From Cape Cod to West Palm Beach to Houston to San Diego, real estate developers have been going all-in on mobile home properties. It might sound like a strange investment to some, but it's also one of the most reliable and low-lift ways to make a passive (read: predatory) profit off of rent-seeking.
This is a phenomenon that has unfortunately for quite a while now — property managers at trailer parks milking their residents for everything they're worth. In many cases, the residents of those trailer parks already rely on various welfare subsidies, whether they're seniors or living on housing or disability assistance, so their income is already typically limited. Some of these residents may have also been formerly incarcerated, or registered sex offenders, which further limits where and how they can live.
And these greedy landlords have figured out a way to take every last cent they can, knowing full well that they've cornered the only market that's available to these residents.
The video above looks at this phenomenon through the specific lens of the Trails End mobile home community in Fresno, California. I think The Housing Newsletter summed the 15-minute documentary up quite sufficiently:
Its dirtbag owners having lost the property due to mismanagement, the park has been put into receivership by the State of California.
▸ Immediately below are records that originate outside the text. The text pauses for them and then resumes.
## interface of GaAsSb (Sb fraction 0.5) with Ge on a (001) In₀.₂₅Al₀.₇₅As substrate
ML-HSE06+SOC results
remark: this method failed a lab check
electron barrier from the first layer into the second: -0.22 eV

## Rb2Nb2Tl2O7 (P4122)
ML-r2SCAN+rVV10 results
formation energy: -2.29 eV per atom

## Zr2Cu on N-terminated diamond(111)
ML-r2SCAN with HSE06 band edges results
remark: this method failed a lab check
electron barrier: 2.32 eV

## C₇H₄BrNO₃(001) surface (P2₁/c)
ML-r2SCAN+rVV10 results
ionization energy: 6.15 eV

## Cu(111)/HfGeO₄(112) (scheelite type)
ML-r2SCAN+rVV10 with HSE06 band edges results
electron barrier: 2.96 eV

## interface of In₀.₈₇₅Ga₀.₁₂₅As₀.₆₂₅P₀.₃₇₅ with InP on a (001) GaAs substrate
ML-HSE06+SOC results
remark: this method failed a lab check
hole barrier from the first layer into the second: 0.40 eV

## Rh1 Sn5 (C2/m)
ML-r2SCAN results
plasma frequency: 4.54 eV

## Cl3 Cs1 Pb1(111) surface (Pm3̄m), from the bulk band edges
ML-HSE06 results
ionization energy: 5.14 eV

## Ca6 Cu1 Pd1 (R3̄)
ML-r2SCAN results
plasma frequency: 2.94 eV

## Cr₂AlC(101̄0) on Y₃Al₅O₁₂(110)
ML-r2SCAN+rVV10 with HSE06 band edges results
remark: this method failed a lab check
electron barrier: 2.04 eV

## interface of NaSbO₃ with La₀.₅Bi₀.₅GaO₃ on a (001) BiScO₃ substrate
an ML model of a dielectric-dependent hybrid+SOC results
remark: this method failed a lab check
hole barrier from the first layer into the second: -1.10 eV

## non-crystalline 74B₂O₃–18.3Al₂O₃–7.7HfO₂ (mol%)
ML-r2SCAN+rVV10 results
remark: a learned potential made the glass
formation energy: -2.70 eV/atom

## Fe64 Ni1 Si63 (Pm3̄m)
ML-r2SCAN results
formation energy: -0.25 eV per atom

## Hf₅Sn₃ contact on AlN(0001)
ML-r2SCAN with HSE06 band edges results
remark: this method failed a lab check
electron barrier: 2.17 eV

## R-3m RbErO2(0001) on I4/mmm OsAl2(101)
ML-r2SCAN+rVV10 results
remark: this method failed a lab check
work of separation: 0.35 J/m²

## Ba4 Cr2 Fe3 O16 Ta1 (Cm)
ML-HSE06 results
estimated band gap: 1.52 eV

The guy appointed as receiver by the state is a real anti-worker (and probably extremely corrupt) authoritarian who wants to "fix" the park up (by terrorizing its inhabitants with armed private guards while work crews go trailer to trailer destroying all the personal touches people have added over the years) and hand it over to one of the growing number of specialist corporations that like to squeeze basically helpless trailer park residents for profit. The residents organize with a local lefty activist group and protest this course of action, hoping the judge overseeing the receivership will agree to let a nonprofit housing trust buy the park. But the judge, like the receiver, ignores community protests and sells it to a corporation—despite the fact that it has a history of suing cities that, like Fresno, have rent control for trailer park lots to force an end to such ordinances.